▶ _Prompt_
Copy out, unchanged, every line from the start of the records to the line that contains "According to r2SCAN+rVV10, AcO", and stop there.

▶ _Given records_
>>>>
According to r2SCAN, Fe3GaB4 [Pmmm] (elements: metals) has a minimum anti-site pair energy of 2.23 eV.
According to r2SCAN+U, GaRhV2O8 [C2/m] has a compression modulus of 110 GPa.
According to r2SCAN, ZnTa3S6 [P6_322] has a compression modulus of 88 GPa.
At the r2SCAN level, KTlZnB2O5 [P-1] shows a compression modulus of 28 GPa.
At the r2SCAN level, La3ScNi3Pt [Pmm2] shows a formation energy of -0.52 eV atom⁻¹.
According to r2SCAN, PdIn14Ge6S28(100) [P1] has a surface energy of 0.36 J m-2.
According to r2SCAN+rVV10, AcO [R3m] has a crystal density of 8.78 g/cm3, a cohesion energy of 6.34 eV atom⁻¹ and a Fermi-level density of states of 0.192 per eV per atom.
According to r2SCAN, TaCu2Si2 [P-3m1] has a shear modulus of elasticity of 19 GPa and an elastic modulus of 56 GPa.
At the r2SCAN level, Ca6PtGa2(21-30) [P-62m] shows a surface energy of 0.63 J m-2.
At the r2SCAN level, BaAg3Al2 [Cmcm] shows a compression modulus of 60 GPa.
According to r2SCAN+rVV10, RbAgThTeS2 [Cmcm] (no spin) has a crystal density of 5.48 g/cm3 and a cohesion energy of 4.62 eV atom⁻¹.
At the HSE06 level, orthorhombic TNSe shows a calculated bandgap of 0.00 eV.
At the r2SCAN level, ThTcCoSi2 [Cccm] shows an atomic volume of 16.7 Å^3/atom.
At the r2SCAN+D4 level, orthorhombic silicon(IV) sulfide shows a shear modulus of elasticity of 8 GPa and an elastic modulus of 20 GPa.
According to r2SCAN+rVV10, MgAl6As4Se4 [F-43m] has a formation energy of -0.77 eV atom⁻¹.
At the PBEsol level, Fe2GeO5 [Pnma] shows a calculated smallest direct band-gap energy E_g,dir of 0.53 eV.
Computed values

ScNbSi2 (Pmn2_1) by DFT (PBE) => volume 17 Å³ per atom
Zn4SSe2Te (I-42m) by MACE-MPA-0 (machine-learned potential) => bulk modulus 56 GPa
V6NiSi (P-4m2), superlattice with a 2 + 2 repeat by MACE-MPA-0 (machine-learned potential) => volume 13 Å³ per atom
GaS, sheet by PBE+D3 => ionization potential 6.2 eV
FeCoPd2B4 (Pm) by vdW-DF-cx (remark: doubtful: it includes the strain energy of another functional's geometry) => formation energy -0.2 eV per atom
VCoCuAl (P4mm) by r2SCAN meta-GGA (remark: doubtful: it includes the strain energy of another functional's geometry) => formation energy -0.2 eV per atom
delafossite ScAgO2 by SevenNet-0 (machine-learned potential) => volume 14 Å³ per atom
Cd3SSeTe (Cm) by DFT (PBE) (remark: doubtful) => hole mass (harmonic mean over directions) 0.153 m_e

DFT-r2SCAN gives eta2-CuAl in C2/m a nearest neighbours (Cu–Al) of 2.38 Å.
DFT-r2SCAN predicts that Tm3Pt2Ga9 in Immm, no. 71 has a volume of 17.8 Å³ per atom.
r²SCAN shifted to the HSE06 gap predicts that CuMgAuO4 in Imma, no. 74 has a refractive index at long wavelengths of 2.21, an electronic permittivity of 4.89, a refractive index at 589 nm of 2.31, a birefringence at long wavelengths of 0.589, a birefringence at 589 nm of 0.751 and an onset of direct absorption at 1 per μm of 1.93 eV.
DFT-r2SCAN gives Na2Tl2IrO6 in C2/m an electrons per atom (filled shells, O 2p) of 4.9 and a band centre from the Fermi level (filled shells, O 2p) of -3.68 eV.
DFT-HSE06 gives AlCr3VSe8 in R3m a theoretical band gap of 0.25 eV.
r²SCAN+rVV10 predicts that CdIrBr6 in C2/m has a net magnetic moment of 0.00 μB per atom.
DFT-r2SCAN predicts that CaAu4ZnIn2 in R-3m has a wavelength (dip in reflectance) of 610 nm and a reflectance (dip in reflectance) of 69 %.
DFT-HSE06 predicts that Ca3CoAl4O10 in Pca21 has a theoretical least direct gap of 3.96 eV.
r²SCAN+U gives MnTiWO6 in P-31c, no. 163 a hole mass (in the ab plane) of 2.9 m_e and a hole mass (along c) of 7.5 m_e.
DFT-r2SCAN predicts that Hf2CrIn in P4/mmm, no. 123 has an interband ε2 (0.5 eV) of 35, an interband ε2 (0.75 eV) of 22, an interband ε2 (1 eV) of 18, an interband ε2 (1.25 eV) of 17, an interband ε2 (1.5 eV) of 17 and an interband ε2 (2 eV) of 24.
DFT-r2SCAN predicts that CoS2 in Pa-3 has an interband ε2 (3 eV) of 14 and an interband ε2 (5 eV) of 7.0.
DFT-r2SCAN gives Zr2OS3 in C2/m, no. 12 a gap slope with pressure of -37.4 meV/GPa, a theoretical gap slope with log volume of 2.23 eV, a theoretical least direct gap slope with log volume of 2.84 eV and a hydrostatic bulk modulus of 59.7 GPa.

Compound & Space group & Case & Functional & Remark & Result & lab value \\
\hline
monoclinic NiP₂ & C2/c & -0.8% (100) biaxial strain & MACE-MPA-0+D3(BJ) (machine-learned potential) & without LO-TO splitting & maximum zone-center phonon frequency (no LO-TO splitting) 420 cm⁻¹ & - \\
ordered ZnSi₀.₅Ge₀.₅N₂ & Pc & +2% biaxial strain in (001), no Poisson relaxation & DFT-PBEsol & - & theoretical Eg (direct) 2.458 eV & - \\
CdZnSeTe & P3m1 & +0.75% biaxial strain in the (11-20) plane & Stillinger-Weber (force field) & - & ΔE vs. the undeformed cell 0.954 meV atom⁻¹; mean in-plane normal stress in the tension-positive convention 0.734 GPa & - \\
MnPBr & Pca2₁ & spin-unpolarized & DFT-PBE & doubtful & density of states within about 0.4 eV of the Fermi energy 1.244 states/eV per atom & - \\
ordered Sr₀.₅Ca₀.₅CO₃ & Pmc2₁ & - & DFT-r2SCAN & - & volume per atom 12.4 Å^3/atom & volume 12.24 Å³/atom (diffraction) \\
CrO & P4₂/mmc & - & CHGNet 0.3.0 (machine-learned potential) & - & volume per atom 12.7 Å^3/atom & - \\
IrPt & Pm-3m & - & DFT-PBEsol & - & E_f 0.42 eV atom⁻¹ & - \\
TiW₂B₆ & R3̄m & with the lattice vectors of TiMn₂B₆ & DFT-PBE & - & density of states within about 0.2 eV of the Fermi energy 0.390 states/eV per atom & - \\
ordered Ge₁.₅Si₁.₅N₄ & R3 & -0.8% (0001) biaxial strain & DFT (LDA) & - & effective mass of electrons 0.42 m_e & - \\
Ba4HfO6 & R-3c & +1% biaxial strain in the (0001) plane & DFT-PBE & - & ΔE vs. the undeformed cell 1.598 meV atom⁻¹; mean in-plane normal stress in the tension-positive convention 1.492 GPa & - \\
HfZrO4 & P-4m2 & +2.4% biaxial strain in the (001) plane & DFT-PBE & - & cell length a 3.698 Å; length of lattice vector c 5.217 Å; crystallographic density Dx 7.765 g/cm³; average nearest-neighbor distance ⟨dNN⟩ 2.099 Å; shortest Zr nearest-neighbour distance 2.102 Å; longest Zr bond length in the first coordination shell 2.102 Å & - \\
ordered Hf₀.₅Ti₀.₅O₂ & I4̄m2 & +2.4% (001) biaxial strain & DFT (LDA) & doubtful & lowest optical-branch frequency at the BZ center (negative for an imaginary mode) -170.8 cm⁻¹ & - \\
MgCoO₂ & Cm & +1% (100) biaxial strain & MACE-MPA-0 (machine-learned potential) & - & ΔE vs. the undeformed cell 1.433 meV atom⁻¹; mean in-plane normal stress in the tension-positive convention 1.860 GPa & - \\
SnSe2 & Ibam & +1.5% uniaxial strain along [100] & PBEsol+D3 & - & theoretical energy gap 1.24 eV & unstrained SnSe2 (P-3m1): band gap 1.23 eV (piezoreflectance and absorption) \\
ordered Hf₀.₂₅Ti₀.₇₅O₂ & P2 & - & SCAN & - & theoretical Eg (direct) 3.151 eV & - \\
Y₂TaAsO₈ & Cm & - & DFT-PBE & - & theoretical energy gap 2.57 eV & - \\
YScSb4 & Amm2 & at 1.5 GPa & DFT-PBE & - & cell length a 4.394 Å; cell parameter along the b axis 4.281 Å; length of lattice vector c 16.23 Å; crystallographic density Dx 6.755 g/cm³; average nearest-neighbor distance ⟨dNN⟩ 3.102 Å; shortest Sb nearest-neighbour distance 3.067 Å & - \\
alpha-cristobalite-type CO₂ & - & at 9 gigapascals & GW (G0W0@PBE) & - & theoretical energy gap 9.71 eV & - \\
TaVC₂ & P6̄ & - & DFT-r2SCAN & - & crystallographic density Dx 9.886 g/cm³; average nearest-neighbor distance ⟨dNN⟩ 2.075 Å; cell length a 5.060 Å; length of lattice vector c 5.817 Å; mean distance between the vanadium site and the 6 closest atoms 2.077 Å & - \\
ordered CoGe₀.₅Si₂.₅Pd & P4mm & - & DFT-r2SCAN & - & E_f -0.03 eV atom⁻¹ & - \\
cubic Ba2BiTaO6 & Fm-3m & - & DFT-PBEsol & doubtful: it includes the strain energy of another functional's geometry & relative energy E_rel (reference: C2/m structure) 22.85 meV atom⁻¹ & - \\
MnCoFe₆ & Pmm2 & at 12 gigapascals & DFT-PBE & - & volume per atom 9.8 Å^3/atom & - \\
ordered Al₀.₅In₀.₅N & Cm & - & vdW-DF2 & - & effective mass of electrons 0.19 m_e & - \\
RuCu3 & Pmmm & - & DFT (LDA) & - & density of states within about 0.2 eV of the Fermi energy 0.643 states/eV per atom; avg. Fermi velocity vF 4.304 10⁵ m/s & - \\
<<<<
▶ _Result for this task_
According to r2SCAN, Fe3GaB4 [Pmmm] (elements: metals) has a minimum anti-site pair energy of 2.23 eV.
According to r2SCAN+U, GaRhV2O8 [C2/m] has a compression modulus of 110 GPa.
According to r2SCAN, ZnTa3S6 [P6_322] has a compression modulus of 88 GPa.
At the r2SCAN level, KTlZnB2O5 [P-1] shows a compression modulus of 28 GPa.
At the r2SCAN level, La3ScNi3Pt [Pmm2] shows a formation energy of -0.52 eV atom⁻¹.
According to r2SCAN, PdIn14Ge6S28(100) [P1] has a surface energy of 0.36 J m-2.
According to r2SCAN+rVV10, AcO [R3m] has a crystal density of 8.78 g/cm3, a cohesion energy of 6.34 eV atom⁻¹ and a Fermi-level density of states of 0.192 per eV per atom.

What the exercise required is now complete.